To build the Portuguese version of the Persuasive Essays, we used the CoNLL-formatted version of the dataset, from this repo. assuming the following file structure:
├── DATASET_ROOT_DIR
│ ├── en_pe # Persuasive Essays ConLL-formatted
│ │ ├── train.dat
│ │ ├── dev.dat
│ │ ├── test.dat
To start building the dataset, create free-text files for each train/dev/test file.
python src/convert_to_free_text.py data/auxiliary/train/train_ft.txt data/en_pe/train.dat
python src/convert_to_free_text.py data/auxiliary/dev/dev_ft.txt data/en_pe/dev.dat
python src/convert_to_free_text.py data/auxiliary/test/test_ft.txt data/en_pe/test.dat
These scripts create the "auxiliary" folder in the root folder to store further auxiliary files for the construction of the dataset.
Next, translate the free-text files.
python src/translator.py data/auxiliary/train/train_ft.txt --src_lang en --trg_lang pt
python src/translator.py data/auxiliary/dev/dev_ft.txt --src_lang en --trg_lang pt
python src/translator.py data/auxiliary/test/test_ft.txt --src_lang en --trg_lang pt
You will end up with a file with parallel data seperated by the "|||" sequence, sentences split by a break line and paragraph split by an empty line.
Next, generate alignment files for the previously created files with translations.
python src/align.py data/auxiliary/train/train_ft_translated.txt
python src/align.py data/auxiliary/dev/dev_ft_translated.txt
python src/align.py data/auxiliary/test/test_ft_translated.txt
The generated file follows the structure from the translation file, but instead of parallel data has per-token index pairs.

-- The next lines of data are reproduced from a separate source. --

| formula | space group | system | method | remark | result |
|---|---|---|---|---|---|
| the gas-phase dissociative ionization e⁻ + ZnBrI → ZnI + Br⁺ + 2 e⁻ | - | - | ωB97M-V//ωB97X-D3(BJ) | not checked against measurements | thermochemical threshold energy at 0 K 15.44 eV |
| H_O in a-GaZnO (Ga:Zn = 1:2) | - | total charge 0, r(Ga–H) = 1.58 Å, r(H···O) = 2.70 Å to the nearest O | r2SCAN meta-GGA | a learned potential made the glass | Bader charge of H -0.44 e |
| the reaction CH3C(C)C(C)CH2* + O* → CH2C(C)C(C)CH2* + OH* on Ru(0001) | - | - | rev-vdW-DF2 | this method missed its lab check | activation barrier from the separately adsorbed reactants 1.62 eV |
| TiSi | Pnma | free-standing 0.76 nm diameter [100] nanowire, 20 atoms per repeat, as Ti10Si10 | r2SCAN meta-GGA | magnetic here, unlike the bulk, perhaps spuriously; functionals differ widely on its moments | largest atomic magnetic moment 0.78 μB; lowest atomic magnetic moment (negative if opposed to the largest) -0.20 μB; net sum of the atomic magnetic moments (per 20-atom cell) 2.64 μB |
| surface reaction Al(N(CH₃)₃)_ad → Al_ad + N(CH₃)₃_ad on the (111) facet of Cu | - | - | harmonic transition-state theory on optB88-vdW//rev-vdW-DF2 | the same calculation in rev-vdW-DF2 missed its lab check on barriers | log10 of the forward rate constant in s⁻¹ (200 °C) 5.9; log10 of the forward rate constant in s⁻¹ (300 °C) 7.2; log10 of the forward rate constant in s⁻¹ (400 °C) 8.1; log10 of the backward rate constant in s⁻¹ (300 °C, per site at unit coverages) 10.0 |
| gaseous SiF3(SMe)⁺ | - | doublet, cation of: trifluoro(methanethiolato)silane | ωB97X-D3(BJ) | - | Si-F distance (center to ligand) 1.549 Å; Si-S distance 2.221 Å; smallest F-Si-F angle 113 degrees; largest F-Si-F angle 114 degrees; smallest F-Si-S angle 104 degrees; largest F-Si-S angle 105 degrees |
| monoclinic ZrO₂ | P2₁/c | Zr-site La, charge +1, spin 1, about C1 symmetry, nucleus: Zr with 7 O at 2.03 to 2.33 Å, 3.96 Å from the atom with the most spin | PBEsol on HSE06 geometries | a lower, rearranged state exists; the isotropic part lacks core polarization | axial ⁹¹Zr hyperfine coupling b (A∥ = a + 2b) -2.25 MHz |
| amorphous InGaZnO₄ | - | O atom (bonded to 3 In and 1 Zn; to 3 In without the defect; 3.97 Å from the defect) at interstitial H (charge +1; as a hydroxyl; nearest metals Ga at 2.4 Å, Zn at 2.4 Å, Zn at 2.5 Å, Zn at 2.8 Å and Ga at 2.9 Å) | LAK on r2SCAN geometries | such values missed their lab check; a learned potential made the glass | quadrupole coupling C_Q of ¹⁷O 2.88 MHz |
| Al(111)/wz-AlN(0001)/Al(111) heterostructure under short-circuit conditions | - | 6-cation-plane slab, fcc Al epitaxially strained to the slab, atomically abrupt contacts, no domain walls | r2SCAN+rVV10 | not checked against measurements; the film is so thin that its interfaces distort its middle; an electrode reconstructed | out-of-plane zero-field polarization of the structure in the film's middle (counted from the layered hexagonal structure) 135.6 μC/cm²; electric displacement field in the film's middle 135.9 μC/cm²; out-of-plane strain in the film's middle (relative to the bulk at the same in-plane lattice) 0.1 % |
| beta-Si₃N₄ | - | complex formed by N-site C and Si-site C, charge 0, spin 1/2, on the N site with 3 Si at a mean 1.73 Å, about Cs symmetry, nucleus: Si with 3 N at 1.72 to 1.75 Å and 1 C at 1.86 Å, 1.86 Å from the atom with the most spin | DD-PBE0 on HSE06 geometries | - | net spin on the atom (in its Voronoi cell) 0.018 electrons |
| c-Si | - | complex formed by substitutional B and C in an interstitial position, charge 0, C2v symmetry, local vibrational mode: the 2nd highest of 4 | HSE06 at r2SCAN's lattice | - | harmonic wavenumber (64-site cell, one k-point) 807 cm-1 |
| isolated neutral B–Ta diatomic system | - | lowest state identified, negative values mean the tantalum end is negative | scalar-relativistic r2SCAN | - | dipole moment (1 Å apart) -0.21 D; dipole moment (1.1 Å apart) 1.91 D; dipole moment (1.2 Å apart) 3.31 D; dipole moment (1.3 Å apart) 3.85 D; dipole moment (1.4 Å apart) 4.03 D; dipole moment (1.5 Å apart) 2.66 D |
| •Si≡N3 defect near the interface of Si₃N₄ on polar-face Al₀.₂₅Ga₀.₇₅N | - | 1.0 Å into the amorphous Si3N4 from interface 2, the N face, (000-1), of Al0.25Ga0.75N against Si3N4, total charge +1, reaction: Si-H + H on an anion → bare Si + H2 | r2SCAN + harmonic transition-state theory | one path at one site in one model; only H's modes are counted, with one too many at the saddle; no tunnelling; not checked against measurements | kinetic isotope effect on the forward rate, hydrogen over deuterium (at 125 °C) 2.2; kinetic isotope effect on the forward rate, hydrogen over deuterium (at 400 °C) 1.4 |
| LuNiSn | Pnma | r2SCAN-optimized geometry with lattice parameters b < a < c | r2SCAN with spin–orbit coupling + Boltzmann transport with a constant mean free path | not checked against measurements | transverse orbital magnetoresistance Δρ/ρ (averaged over three axes, with field times mean free path at 100 T nm) 3.1 %; transverse orbital magnetoresistance Δρ/ρ (averaged over three axes, with field times mean free path at 1000 T nm) 60 %; longitudinal orbital magnetoresistance Δρ/ρ (averaged over three axes, with field times mean free path at 100 T nm) 1.3 %; longitudinal orbital magnetoresistance Δρ/ρ (averaged over three axes, with field times mean free path at 1000 T nm) 21 % |
| amorphous SiO₂ with 4.1 OH/nm² | - | band of the bend of OH bonded to Si (the highest in wavenumber of 3 such; one mode per cell) at the reacting site after the step O-H* + Hf(NEtMe)4 → O-Hf(NEtMe)3* + HNEtMe, slab model with a cell area of 1.5 nm² | rev-vdW-DF2 | such values missed their lab check in r2SCAN+rVV10; one small patch, and a learned potential made the glass; the product may have lower forms | harmonic wavenumber 1255 cm-1 |
| VSi₂ | P6₂22 | off-center C on the V site | r2SCAN + defect scattering theory | not checked against measurements; only the initial slope, as a whole at.% may add far less | residual resistivity in the dilute limit (averaged over directions) 70.4 μΩ cm per at.%; residual resistivity in the dilute limit (along a) 87.9 μΩ cm per at.%; residual resistivity in the dilute limit (along c) 35.2 μΩ cm per at.% |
| Formula | Symmetry | System | expt. | Theory | Remark | Result |
|---|---|---|---|---|---|---|
| monoclinic SnBa2SiS6 | C2 | - | - | mBJ | - | electron band mass 0.83 m₀ |
| Ni2PdFe2Mn | - | slab cut parallel to the (110) plane, approximately 7 Å thick, indexed in the ordered unit cell, with Co on the outermost Mn sites | - | hybrid DFT (HSE06) | - | average DOS within approximately ±0.2 eV of the Fermi level 0.271 states/eV per atom; spin polarization around the Fermi energy -27.35 %; largest local magnetic moment (spin contribution) 3.796 Bohr magnetons |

Finally, project the annotations.
python src/project_annotations.py data/en_pe/train.dat data/auxiliary/train/train_ft_translated.txt data/auxiliary/train/train_ft_translated_alignment.txt --output_dir data/pt_pe
python src/project_annotations.py data/en_pe/dev.dat data/auxiliary/dev/dev_ft_translated.txt data/auxiliary/dev/dev_ft_translated_alignment.txt --output_dir data/pt_pe
python src/project_annotations.py data/en_pe/test.dat data/auxiliary/test/test_ft_translated.txt data/auxiliary/test/test_ft_translated_alignment.txt --output_dir data/pt_pe
These scripts create the "pt_pe" folder to store the Portuguese version of the dataset.
We performed both intrinsic and extrinsic evaluation of the corpus.
To replicate the results in the paper for intrinsic evaluation, run:
python src/eval_en_from_pt.py data/en_pe/ data/en_from_pt_pe_pad/
Alternatively, you can run the same evaluation per split using the --split tag, and with or without padding with --with_pad.
There are two licenses for this project:
- The first one applies to all files except for the data folder;
- The other license applies to the data folder. This folder contains both the translated, aligned, and projected Portuguese files from the original PE English corpus. The license can be found here.